Reading. Gaiman.
It took me longer to finish Stardust than it usually does to finish a new book, days instead of hours. It was a slow journey through a magical woods, not a quick free-fall into another world and back out into my own. Each night I would read one chapter before curling up and falling asleep each night, following the young Dunstan Thorn through the stalls at the fair, leaving his son Tristran Thorne as he crossed the meadow "beyond the fields we know," leaving a mysterious female voice after some unseen being has fallen from the sky into a glade of elm trees and hazel bushes, leaving me wondering whether Tristran will find that fallen star again once she has run away from him. (Perhaps the sound of rustling trees and the silver glow of moonlight filled my dreams after I wandered through Gaiman's fictional woods). Reading a book slowly gave me more time to think about the story, to care more deeply about the characters.
Dunstan Thorne has been granted his heart's desire by a mysterious man he meets before the fair, and his first-born child (and that first-born child's first-born child) in turn. Dunstan's desire is Daisy Hempstock (or so he thinks); Tristran's desire is to find the fallen star in order to win the hand of (or a kiss from) Victoria Forester. But strange things happen, and the path to what they desire - or even what they ultimately desire - is not what they expect to find. Which is as it is in real life. Somehow the journey towards what you want most changes as you get closer; detours and roadblocks sometimes appear. Or when you find your heart's desire it turns out to be in a different form, as Tristran reaches his fallen star and finds her a young girl, with hair so pale it seems almost light, her leg broken in her fall to earth. (Or is it earth when she has landed in Faerie?).
In the end Tristran and the star - Yvaine is her name - find their way back to Wall, remaining on the side of Faerie (for if Yvaine crosses the wall into Wall she will become a lump of cold stone, for that is the form a fallen star would take on Earth).

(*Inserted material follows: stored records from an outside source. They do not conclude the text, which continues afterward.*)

A fitted model's guesses

ML-r²SCAN predicts that a (11-20)-oriented CaY3Al4Sn4Pd5 surface (P3m1, no. 156) has a work function of 4.00 eV.

ML-r²SCAN predicts that the TiAl3/Si(110) interface, with Ge segregated at the interface has an interface energy of 1.01 J/m².

ML-r2SCAN+rVV10 gives Ca(111)/YB6(111) (calcium hexaboride structure) (remark: this method failed a lab check) a work of separation of 1.67 J/m².

ML-r2SCAN+rVV10 gives LaO2 (P-1, no. 2) a shear modulus of 39.4 GPa.

ML-r²SCAN predicts that the (001) surface of Ca4As3Bi (Pmm2) has a surface energy of 0.52 J/m2.

ML-HSE06 with spin-orbit coupling gives AuInS2 (P3m1, no. 156) an estimated band gap of 1.14 eV.

ML-r2SCAN+rVV10 gives glassy W0.67Y0.29Zr0.04O2.525 (remark: a learned potential made the glass) a density of 5.70 g/cm³.

ML-r²SCAN gives the Mg3La/amorphous HfO2 interface (remark: a learned potential made the glass) a unrelaxed work of separation of 2.27 J/m².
# Learned estimates of DFT results for real and hypothetical materials (not calculations)

Calculations on Cd2P2O7 [C2/c] with ML-r²SCAN yield a modulus of rigidity of 37.3 GPa. With ML-r²SCAN+rVV10, we obtain for the I2SO3 (210) surface [F-43m] an ionization energy of 6.12 eV. With ML-r²SCAN, we obtain for RbInSe2 [I-42d] a mh of 0.82 m_0. Calculations on the monoclinic ZnWO4(010)/orthorhombic BaCO3(101) interface with ML-r²SCAN+rVV10 with HSE06 band edges yield a valence band offset Ev(ZnWO4) − Ev(BaCO3) of -0.61 eV. Calculations on the AlAs0.875P0.125/Hg0.375Zn0.625S heterojunction on In0.25Al0.125Ga0.625As(110) with ML-HSE06+SOC (remark: this method failed a lab check) yield a valence band offset Ev(AlAs0.875P0.125) − Ev(Hg0.375Zn0.625S) of 0.59 eV. Calculations on ZrNi3 on c-BN(110) with ML-r²SCAN with HSE06 band edges (remark: this method failed a lab check) yield an n-type Schottky barrier height of 2.96 eV. With ML-HSE, we obtain for InVO3 [Pnma] a predicted energy band gap of 2.16 eV. With ML-r²SCAN+rVV10 with HSE06 band edges, we obtain for TiAl(101) on TiO2-ended SrTiO3(001) (cubic perovskite structure) an n-type Schottky barrier height of 0.00 eV. Calculations on a germanium-on-cadmium antisite (Ge_Cd) in Cu2CdGeSe4 [I-42m] with ML-r²SCAN with HSE06 band edges (remark: further charges may be stable) yield a trap level Et − Ev (0/1-) of 1.11 eV. Calculations on NaGaP [C2/m] with ML-r²SCAN+rVV10 yield an effective mass of electrons of 0.31 m_0. With ML-r²SCAN, we obtain for Zr5Si3 on diamond(001) an interfacial energy σ of 3.67 J/m2. Calculations on 40.7Al2O3–28.8Ta2O5–30.5ZnO glass (mol%) with ML-r²SCAN+rVV10 (remark: a learned potential made the glass) yield a formation energy of -2.92 eV per atom.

But Tristran has walked through fire and through distant lands and floated across the sky in a flying ship and taken the form of a dormouse in order to pass on in safety. When he returns to Wall he is no longer the same, just as we are never the same after a journey. And his heart's desire is not Victoria Forester, but Yvaine, with whom he spends the rest of his life, most of it happy. "Not foreverafter, for Time, the thief, eventually takes all things into his dusty storehouse." But then that is how life flows past us all, leaving us happy for a time, if not forever. It is enough to have it for a little while.
Gaiman, Neil. Stardust. HarperPerennial, 2006. p 247.